Alien #5 - Marvel Comics

ALIEN No. 5, September 2021
Considering that in its simplest form this comic’s narrative could uncharitably be boiled down to depicting Gabriel Cruz basically racing down a corridor so as to reach Vice Director Harada’s escape pod, Phillip Kennedy Johnson’s penmanship for issue Five of “Alien” still delivers an almighty wallop of a pulse-pounding publication. True, artist Salvador Larroca is certainly required to pencil plenty of panels portraying “Weyland-Yutani’s loyal security officer” manfully carrying his unconscious son towards salvation as he dynamically races through cramped conduits, tightly-fitting doorways and Xenomorph-infested passageways. But that doesn’t stop the “Eisner-nominated writer” from adding plenty of nail-biting tension to such scenes by cramming them full of character-building exposition.

In fact, these ‘chase sequences’ really provide an intriguing window into Cruz’s emotionally complicated headspace, by detailing how the father of two suddenly realises that his eldest lad, Lucas, had been right as a kid to be terrified of the dark and the monsters which could inhabit it - A fearful state of mind which didn’t actually occur to the grizzled ex-marine himself until he was already a fully-grown man ordered upon a calamitous Corporation venture; “Every night in my dreams, I’m back in the nest… Strung up between the hollowed-out corpses of my teammates staring my own death in the face.”

Furthermore, the veteran soldier’s reminiscing as to his traumatising past also finally gives this publication’s audience the opportunity to discover just how Gabriel actually survived being impregnated by a Facehugger “twenty years earlier.” Johnson’s decision to use the doomed mission’s Bishop android as the trooper’s single-handed saviour makes perfect sense, and simultaneously nicely links the comprehensive flashback to the book’s current-day setting where another version of the automaton is busy trying to help Danny’s ungrateful girlfriend Iris on board Epsilon Station.

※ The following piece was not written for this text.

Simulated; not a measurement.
{"material": "C2/c SrSiO₃(10-1) on Pnma MgB₄(100)", "family": "junctions of semiconductors and insulators", "design": {"substrate": "MgB4", "film": "SrSiO3", "fit": 1}, "method": "One abrupt interface between two stoichiometric slabs in vacuum, at 0 K, with the film strained to the substrate. Indices are on the axes of each space group's standard setting. Each crystal was relaxed beforehand in r²SCAN+rVV10 in VASP. The learned potential PET-MAD ranked its faces and endings, and with D3 chose the arrangement, and but for magnetic metals and some other magnets set the film's thinning and inner displacements and each slab's far face, which DFT holds as they are. r²SCAN+rVV10 in our DFT code (PAW, 480 eV, dipole correction) relaxed up to 6 Å on each side of the interface, and the same atoms of each slab alone, for up to three pairs of endings. The values are those of the pair with the highest work of separation less the cost of its two cuts, which is the potential's less what the bare slabs gain in DFT. Band edges are those of the unstrained bulk crystals in HSE06, plus any spin–orbit shift from r²SCAN in VASP, lined up by the atoms' potentials in each slab's middle, and followed to the interface along any field there.", "check_against_measurements": {"summary": "The valence offsets were compared with published measurements on 103 pairs, whatever face was measured, and the conduction offsets on 40, many of them derived from measured gaps. They were 0.91 and 0.93 eV off (root mean square). Half of the valence offsets were within 0.38 eV, but 19 missed by over 1 eV, and the worst by 3.9 eV. Sorted afterwards, those with a face that is said to be made neutral by a partly filled plane, or with a warning of a field, did no better than predicting no change, and those with a gap of over 6 eV were about 1.2 eV off. The work and the dipole are unchecked. About a fifth of the library was added after this comparison: most of its magnets, ordered alloys and semimetals, every crystal of over 24 atoms, and those with Pr, Nd or a noble gas.", "properties": {"valence offset": {"bar": "missed, with a mean error in a change of 0.92 eV, against a bar of 0.35 and 1.76 for predicting no change", "least_change_taken_as_resolved": "0.95 eV"}, "conduction offset": {"bar": "missed, with a mean error in a change of 0.70 eV, against a bar of 0.35 and 1.42 for predicting no change", "least_change_taken_as_resolved": "0.95 eV"}}}, "warnings": ["Only those faces of SrSiO₃ that have small cells were tried, so it may have one of lower energy.", "Nothing tests how far the two crystals would react in time, or whether this interface could be grown. Other faces, endings or oxygen contents can give very different values."], "caution": "Some of these results are doubtful; see the notes after them.", "substrate": {"formula": "MgB4", "space_group": "Pnma", "lattice_lengths_A": [5.467, 4.377, 7.393], "face": "(100)", "cells_in_the_ending": 1, "outer_planes_before_relaxing": "MgB, B₂ at 0.5 Å, B at 1.0 Å, B at 1.3 Å", "on_the_relaxed_bare_face": "each element's outermost atom lies at a depth of 0.0 Å for B and 0.0 Å for Mg", "hse06_gap_eV": 0.67, "r2scan_rvv10_gap_without_spin_orbit_coupling_eV": 0.44, "spin_orbit_coupling_included": false, "bare_ionisation_energy_eV": 3.25, "bare_electron_affinity_eV": 2.58}, "film": {"formula": "SrSiO3", "space_group": "C2/c", "lattice_lengths_A": [12.29, 7.119, 10.878], "face": "(10-1)", "cells_in_the_ending": 1, "outer_planes_before_relaxing": "O₂, Sr₂ at 1.0 Å, Si₂O₂ at 1.5 Å, O₄ at 1.7 Å", "on_the_relaxed_bare_face": "each element's outermost atom lies at a depth of 0.0 Å for O, 1.0 Å for Sr and 1.2 Å for Si", "note": "The lattice lengths are the unstrained crystal's, and the bare levels the strained film's.", "hse06_gap_eV": 6.46, "r2scan_rvv10_gap_without_spin_orbit_coupling_eV": 5.24, "spin_orbit_coupling_included": true, "bare_ionisation_energy_eV": 8.03, "bare_electron_affinity_eV": 1.57}, "fit": "1 cell of SrSiO₃(10-1) on 3 of MgB₄(100), with [010] along [001], in 97.1 Å² and 360 atoms; the film is strained by +3.8% and +0.3% in the plane and −1.3% along its normal", "values": {"valence_offset_eV": -5.66, "conduction_offset_eV": 0.12, "work_of_separation_J_per_m2": 0.73, "shortest_distance_across_A": 1.46, "interface_dipole_eV": -0.88, "alignment": "between types I and II, as the two conduction edges are nearly level"}, "standard_errors": {}, "definitions": {"valence_offset_eV": "The film's valence edge less the substrate's.", "conduction_offset_eV": "The film's conduction edge less the substrate's.", "work_of_separation_J_per_m2": "The energy to part the interface into two relaxed slabs, with the film still strained.", "shortest_distance_across_A": "The shortest distance between an atom of the substrate and one of the film.", "interface_dipole_eV": "How far joining raises the film's levels against the substrate's, from where a common vacuum level puts them."}, "search": ["the learned potential PET-MAD, with D3's dispersion, relaxed 32 placings, and has a work of separation of 0.93 J/m² for this one", "MgB₄ ends, before relaxing and in one cell of its face, in MgB, B₂ at 0.5 Å, B at 1.0 Å, B at 1.3 Å", "SrSiO₃ ends, before relaxing and in one cell of its face, in O₂, Sr₂ at 1.0 Å, Si₂O₂ at 1.5 Å, O₄ at 1.7 Å"], "other_endings": [], "bonding": "shortest distance across 1.46 Å (O–B, the film's atom first); contacts within 1.17 times their covalent radii and 0.7 Å of both atoms' shortest: O–B 1.0 per nm² at 1.46 Å, O–Mg 2.1 per nm² at 1.94–2.08 Å, Sr–B 4.1 per nm² at 2.81–3.14 Å", "structure": {"cell_A": [[0.0, 7.393, 0.0], [-13.132, 0.0, 0.0], [0.0, 0.0, 56.0]], "symbols": "Mg B B B B B B B B Mg Mg B B B B B B B B Mg Mg B B B B B B B B Mg Mg B B B B B B B B Mg Mg B B B B B B B B Mg Mg B B B B B B B B Mg Mg B B B B B B B B Mg Mg B B B B B B B B Mg Mg B B B B B B B B Mg Mg B B B B B B B B Mg Mg B B B B B B B B Mg Mg B B B B B B B B Mg Mg B B B B B B B B Mg Mg B B B B B B B B Mg Mg B B B B B B B B Mg Mg B B B B B B B B Mg Mg B B B B B B B B Mg Mg B B B B B B B B Mg Mg B B B B B B B B Mg Mg B B B B B B B B Mg Mg B B B B B B B B Mg Mg B B B B B B B B Mg Mg B B B B B B B B Mg Mg B B B B B B B B Mg O O Sr Sr Si Si O O O O O O Sr Sr Si Si O O O O O O O O Si Si Sr Sr O O O O Sr Sr Si Si O O O O O O Sr Sr Si Si O O O O O O O O Si Si Sr Sr O O O O Sr Sr Si Si O O O O O O Sr Sr Si Si O O O O O O O O Si Si Sr Sr O O O O Sr Sr Si Si O O O O O O Sr Sr Si Si O O O O O O O O Si Si Sr Sr O O", "substrate_atoms": 240, "positions_from_the_learned_potential_A": [[-7.66, 6.39, 7.54], [-7.66, 2.84, 7.55], [-8.48, 4.25, 7.58], [-6.85, 4.25, 7.58], [-7.66, 1.24, 8.04], [-5.48, 5.04, 8.01], [-4.64, 0.55, 8.8], [-6.3, 0.55, 8.8], [-5.47, 6.38, 9.09], [-5.47, 2.72, 8.76], [-7.66, 4.65, 9.85], [-7.66, 1.08, 9.86], [-8.5, 6.91, 10.17], [-6.82, 6.91, 10.17], [-7.66, 2.53, 10.73], [-5.47, 6.22, 10.94], [-4.64, 3.22, 11.45], [-6.31, 3.23, 11.45], [-5.47, 4.79, 11.91], [-5.47, 1.03, 11.95], [-7.66, 6.37, 12.44], [-7.66, 2.6, 12.48], [-8.5, 4.16, 12.93], [-6.82, 4.16, 12.93], [-7.66, 1.13, 13.4], [-5.47, 4.82, 13.73], [-4.63, 0.46, 14.2], [-6.31, 0.46, 14.2], [-5.47, 6.3, 14.65], [-5.47, 2.67, 14.69], [-7.66, 4.72, 15.18], [-7.66, 1.09, 15.22], [-8.5, 6.93, 15.66], [-6.82,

Ultimately though, a hefty chunk of this twenty-page periodical’s success sits squarely upon the shoulders of the aforementioned Larroca, and the Spaniard’s impressive ability to imbue this comic’s cast with all the hallmarks of the physical exertions they are undertaking so as to outlive their deadly opponents. This proficiency to pencil the desperate determination on Cruz’s face to triumph against overwhelming adversity as he rushes headlong down dark, dingy corridors with a pack of lethal aliens clawing at his heels really adds to the believability of the character’s conflicting motivations, and arguably forces the reader to wholeheartedly hope the evidently loving parent can somehow save his dying offspring.